As we close out these few verses of Ephesians we’ve dealt with so much! First we’ve seen that Paul’s prayer was for his readers to have growing minds when it comes to the knowledge of God. Thus, everyone of us is to be a perpetual theologian. But we’ve also seen that Paul’s prayer was for his readers to have settled hearts when it comes to the hope of his calling, the riches of our inheritance, and the immeasurable greatness of his power toward us. No wonder Paul wrote that he was a glorious Father! Everything that is Christ’s is ours! In a sense, even more so, because Christ did not need to be redeemed; he did the redeeming. So in that sense, we even receive a redemption at Christ’s expense!
There may be some here who are like that person I mentioned earlier. The tornado siren has sounded and the phone is shrieking. You’ve heard and know and even believe in the storm shelter, but you’re faith is not actually in the shelter.
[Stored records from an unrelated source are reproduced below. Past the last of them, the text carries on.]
First-principles data

## Sc5InN6 [P-3m1]
DFT-PBEsol results
shear modulus (Hill average): 143.3 GPa
Young's modulus (Hill average): 349.5 GPa
elastic constant C11: 419.6 GPa
elastic constant C12: 108.4 GPa

## GaBP<sub>2</sub> [P3m1, #156]
PET-MAD-S 1.6 (machine-learned potential) results
shear modulus (Hill average): 80.72 GPa
Young's modulus (Hill average): 195.3 GPa
elastic constant C11: 212.9 GPa
elastic constant C12: 56.65 GPa
elastic constant C13: 43.40 GPa
elastic constant C33: 305.9 GPa

## ordered In<sub>0.5</sub>Ga<sub>0.5</sub>Sb<sub>0.25</sub>As<sub>0.75</sub> [Pm, #6]
PET-MAD-S 1.6 (machine-learned potential) results
shear modulus (Hill average): 29.12 GPa
Young's modulus (Hill average): 74.15 GPa
highest zone-centre vibration of the computed cell: 254.3 cm⁻¹
energy of mixing from InGaSb2 and InGaAs2 in the R3m structure: 21.19 meV/atom
Poisson's ratio (Hill average): 0.273
Vickers hardness (empirical estimate): 4.397 GPa

## ZrSnGe<sub>2</sub>O<sub>8</sub> [P-1, #2]
rigid-ion Morse (force field) results
shear modulus (Hill average): 131.1 GPa
Young's modulus (Hill average): 338.9 GPa
highest zone-centre vibration of the computed cell: 871.2 cm⁻¹
Poisson's ratio (Hill average): 0.293
longitudinal speed of sound in a polycrystal: 8.212 km/s
transverse speed of sound in a polycrystal: 4.442 km/s

## Li2CuMo2O8 [P-1]
PET-OMat-S (machine-learned potential) results
shear modulus (Hill average): 41.55 GPa
Young's modulus (Hill average): 103.9 GPa
highest zone-centre vibration of the computed cell: 800.6 cm⁻¹
Poisson's ratio (Hill average): 0.250
longitudinal speed of sound in a polycrystal: 5.239 km/s
transverse speed of sound in a polycrystal: 3.025 km/s

## TaVRu<sub>2</sub> [P4/mmm, #123]
PET-MAD-S 1.6 (machine-learned potential) results
shear modulus (Hill average): 62.15 GPa
Young's modulus (Hill average): 169.0 GPa
elastic constant C11: 351.6 GPa
elastic constant C12: 110.8 GPa
elastic constant C13: 144.4 GPa
elastic constant C33: 304.9 GPa

## InGaS3 [R32]
DFT-PBE results
shear modulus (Hill average): 23.90 GPa
Young's modulus (Hill average): 64.94 GPa
elastic constant C11: 122.5 GPa
elastic constant C12: 71.51 GPa
elastic constant C13: 45.64 GPa

## ordered ZnS<sub>0.2</sub>Se<sub>0.8</sub> [I-4m2, #119]
Stillinger-Weber (force field) results
shear modulus (Hill average): 29.89 GPa
Young's modulus (Hill average): 78.51 GPa
elastic constant C11: 108.1 GPa
elastic constant C12: 45.36 GPa
elastic constant C13: 55.11 GPa
elastic constant C33: 104.3 GPa

## HfTaSi<sub>4</sub> [C2/m, #12]
MACE-MPA-0 (machine-learned potential) results
shear modulus (Hill average): 106.2 GPa
Young's modulus (Hill average): 262.2 GPa
highest zone-centre vibration of the computed cell: 433.0 cm⁻¹
Poisson's ratio (Hill average): 0.235
longitudinal speed of sound in a polycrystal: 6.002 km/s
transverse speed of sound in a polycrystal: 3.533 km/s

## ordered Na<sub>0.5</sub>Li<sub>0.5</sub>Ta<sub>0.5</sub>Nb<sub>0.5</sub>O<sub>3</sub> [R3, #146]
SevenNet-0 (machine-learned potential) results
shear modulus (Hill average): 31.53 GPa
Young's modulus (Hill average): 82.15 GPa
elastic constant C11: 168.1 GPa
elastic constant C12: 84.32 GPa
elastic constant C13: 23.44 GPa
elastic constant C33: 86.88 GPa

## ordered InP<sub>0.25</sub>As<sub>0.75</sub> [Pmm2, #25]
DFT-PBE results
remark: doubtful
shear modulus (Hill average): 22.62 GPa
Young's modulus (Hill average): 59.12 GPa
Poisson's ratio (Hill average): 0.307
Vickers hardness (empirical estimate): 3.416 GPa
longitudinal speed of sound in a polycrystal: 3.969 km/s
transverse speed of sound in a polycrystal: 2.096 km/s

## Mg3ZnSe3S [P4/mmm]
SevenNet-l3i5 (machine-learned potential) results
shear modulus (Hill average): 34.95 GPa
Young's modulus (Hill average): 89.69 GPa

## half-Heusler LiCdAs [F-43m, #216]
PET-OMAD-S (machine-learned potential) results
shear modulus (Hill average): 27.99 GPa
Young's modulus (Hill average): 70.27 GPa
elastic constant C11: 78.59 GPa
elastic constant C12: 32.55 GPa
elastic constant C44: 31.89 GPa
Poisson's ratio (Hill average): 0.256

## Pd<sub>2</sub>Co<sub>3</sub>NiO<sub>6</sub> [C2/m, #12]
PET-OMat-S (machine-learned potential) results
shear modulus (Hill average): 71.76 GPa
Young's modulus (Hill average): 188.6 GPa
Poisson's ratio (Hill average): 0.314
longitudinal speed of sound in a polycrystal: 6.045 km/s
transverse speed of sound in a polycrystal: 3.148 km/s
elastic Debye temperature: 480.4 K

## ScAl2Ru3 [P-3m1]
PET-MAD-S 1.6 (machine-learned potential) results
shear modulus (Hill average): 82.98 GPa
Young's modulus (Hill average): 215.5 GPa
highest zone-centre vibration of the computed cell: 306.9 cm⁻¹
energy of mixing from ScRu and AlRu in the Pm-3m structure: 13.15 meV/atom
Poisson's ratio (Hill average): 0.298
longitudinal speed of sound in a polycrystal: 6.097 km/s

## InGa2B3N3P3 [P31m]
DFT-PBE results
shear modulus (Hill average): 100.2 GPa
Young's modulus (Hill average): 244.6 GPa
highest zone-centre vibration of the computed cell: 862.8 cm⁻¹
energy of mixing from InBNP and GaBNP in the P3m1 structure: -3.361 meV/atom

## SnZnSe<sub>2</sub> [R3m, #160]
DFT (LDA) results
shear modulus (Hill average): 17.25 GPa
Young's modulus (Hill average): 43.90 GPa
elastic constant C11: 78.69 GPa
elastic constant C12: 26.95 GPa
elastic constant C13: 14.45 GPa

## ordered HfGe<sub>0.5</sub>Si<sub>0.5</sub>O<sub>4</sub> [I-4, #82]
DFT-PBE results
shear modulus (Hill average): 92.95 GPa
Young's modulus (Hill average): 244.4 GPa
elastic constant C11: 403.8 GPa
elastic constant C12: 180.8 GPa
elastic constant C13: 135.1 GPa
elastic constant C33: 301.5 GPa

## SnSi2Ge3 [P3m1]
DFT-PBEsol results
shear modulus (Hill average): 43.17 GPa
Young's modulus (Hill average): 106.8 GPa
elastic constant C11: 127.8 GPa
elastic constant C12: 39.66 GPa
elastic constant C13: 32.20 GPa
elastic constant C33: 145.4 GPa

## ordered Hf<sub>0.5</sub>Zr<sub>0.5</sub>Ge<sub>0.5</sub>Si<sub>0.5</sub>O<sub>4</sub> [I-4, #82]
DFT-PBEsol results
shear modulus (Hill average): 100.4 GPa
Young's modulus (Hill average): 264.3 GPa
elastic constant C11: 429.1 GPa
elastic constant C12: 192.1 GPa
elastic constant C13: 148.3 GPa
elastic constant C33: 344.6 GPa

## Co<sub>4</sub>Ni<sub>3</sub>Cu<sub>5</sub> [Pmm2, #25]
PET-OMat-S (machine-learned potential) results
shear modulus (Hill average): 68.02 GPa
Young's modulus (Hill average): 180.9 GPa
Poisson's ratio (Hill average): 0.330
longitudinal speed of sound in a polycrystal: 5.451 km/s
transverse speed of sound in a polycrystal: 2.749 km/s
elastic Debye temperature: 410.0 K

## InAlO<sub>3</sub> [C2/m, #12]
MACE-MPA-0+D3(BJ) (machine-learned potential) results
shear modulus (Hill average): 65.72 GPa
Young's modulus (Hill average): 171.8 GPa
highest zone-centre vibration of the computed cell: 768.0 cm⁻¹
Poisson's ratio (Hill average): 0.307
longitudinal speed of sound in a polycrystal: 6.693 km/s
transverse speed of sound in a polycrystal: 3.530 km/s

## hexagonal AsBr5Mg4 [P-62m, no. 189]
PET-OMAD-S+D3(BJ) (machine-learned potential) results
shear modulus (Hill average): 7.89 GPa
Young's modulus (Hill average): 21.90 GPa
elastic constant C11: 40.53 GPa
elastic constant C12: 38.38 GPa
elastic constant C13: 12.83 GPa
elastic constant C33: 84.79 GPa

## ordered MgHf<sub>0.5</sub>Zr<sub>0.5</sub>TiO<sub>5</sub> [Cm, #8]
MACE-MPA-0+D3(BJ) (machine-learned potential) results
shear modulus (Hill average): 63.48 GPa
Young's modulus (Hill average): 166.4 GPa
highest zone-centre vibration of the computed cell: 728.0 cm⁻¹
energy of mixing from MgZrTiO5 and MgHfTiO5 in the Amm2 structure: 0.081 meV/atom
Poisson's ratio (Hill average): 0.310
longitudinal speed of sound in a polycrystal: 6.969 km/s

## CdHgZnTe<sub>3</sub> [Imm2, #44]
Stillinger-Weber (force field) results
shear modulus (Hill average): 17.78 GPa
Young's modulus (Hill average): 47.22 GPa
Poisson's ratio (Hill average): 0.328
longitudinal speed of sound in a polycrystal: 3.244 km/s
transverse speed of sound in a polycrystal: 1.641 km/s
elastic Debye temperature: 172.7 K

## ordered In<sub>0.125</sub>Ga<sub>0.375</sub>Al<sub>0.5</sub>P<sub>0.75</sub>As<sub>0.25</sub> [Pm, #6]
GFN1-xTB (tight binding) results
shear modulus (Hill average): 31.36 GPa
Young's modulus (Hill average): 81.57 GPa
highest zone-centre vibration of the computed cell: 397.4 cm⁻¹
energy of mixing from Ga2Al2P3As and In2Al2P3As in the Pm structure: -37.25 meV/atom

## ordered TaAs<sub>0.5</sub>P<sub>0.5</sub> [Imm2, #44]
PET-MAD-S 1.6 (machine-learned potential) results
shear modulus (Hill average): 105.1 GPa
Young's modulus (Hill average): 261.8 GPa

## Fe<sub>3</sub>Co<sub>4</sub>Ni<sub>5</sub> [Pm, #6]
SevenNet-0 (machine-learned potential) results
shear modulus (Hill average): 46.37 GPa
Young's modulus (Hill average): 125.9 GPa
Poisson's ratio (Hill average): 0.357

## Cd<sub>6</sub>Te<sub>5</sub>Se [Cm, #8]
PET-OMat-S (machine-learned potential) results
shear modulus (Hill average): 13.16 GPa
Young's modulus (Hill average): 35.18 GPa
highest zone-centre vibration of the computed cell: 162.0 cm⁻¹

## Te<sub>3</sub>Se<sub>5</sub> [Pm-3m, #221]
SevenNet-l3i5 (machine-learned potential) results
shear modulus (Hill average): 4.65 GPa
Young's modulus (Hill average): 13.66 GPa
elastic constant C11: 76.04 GPa
elastic constant C12: 69.22 GPa
elastic constant C44: 5.73 GPa
highest zone-centre vibration of the computed cell: 136.6 cm⁻¹

## YInGa2Al4O12 [R3]
SevenNet-0 (machine-learned potential) results
shear modulus (Hill average): 62.90 GPa
Young's modulus (Hill average): 170.0 GPa
highest zone-centre vibration of the computed cell: 707.0 cm⁻¹
energy of mixing from YGaAl2O6 and InGaAl2O6 in the R32 structure: -2.564 meV/atom
Poisson's ratio (Hill average): 0.351
longitudinal speed of sound in a polycrystal: 7.314 km/s

## fcc Pt
EAM (force field) results
shear modulus (Hill average): 42.99 GPa
Young's modulus (Hill average): 121.6 GPa
elastic constant C11: 264.8 GPa
elastic constant C12: 222.5 GPa
elastic constant C44: 68.95 GPa
Poisson's ratio (Hill average): 0.414
measured: shear modulus 62 GPa, Young's modulus 170 GPa (polycrystal, wire), C11 347 GPa (cubic, single crystal, 298 K), C12 250.7 GPa (single crystal, 300 K), C44 76.5 GPa (fcc), Poisson's ratio 0.39 (298 K, annealed)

In fact, some of you may be like us brave Midwesterners who hear the sirens go off and go outside looking to see if all the commotion is true. You’re waiting for proof of the coming judgment. You’ve heard the sirens and shrieks so many times and nothing has ever happened that you think they’re false alarms. I assure you they are not. It’s time not only to believe in the benefactor and the building. It’s time to be in the building the benefactor has offered at no expense to you.
For we who are in Christ, we have so many reasons to praise him. He has given us every spiritual blessing in the heavenly places: a redemption, an inheritance, and an immeasurable power, among 10,000 other blessings.
Prayer
Our heavenly Father,
Let us not be conformed to this world, but may we be transformed by the continual renewal of our minds. Give us a spirit of wisdom and revelation in the knowledge of you. Settle our hearts with the truths regarding the hope of your calling upon us, the riches of the inheritance you’re giving us, and the immeasurable power you have put in us. Thus may we live day by day ever growing and always settled. In Jesus’s name. Amen.
Three ways to respond:
Singing praise to our God.
Giving an offering of thanks to our God.
If a baptized believer, not under discipline, taking of the elements that we may eat and drink of them together.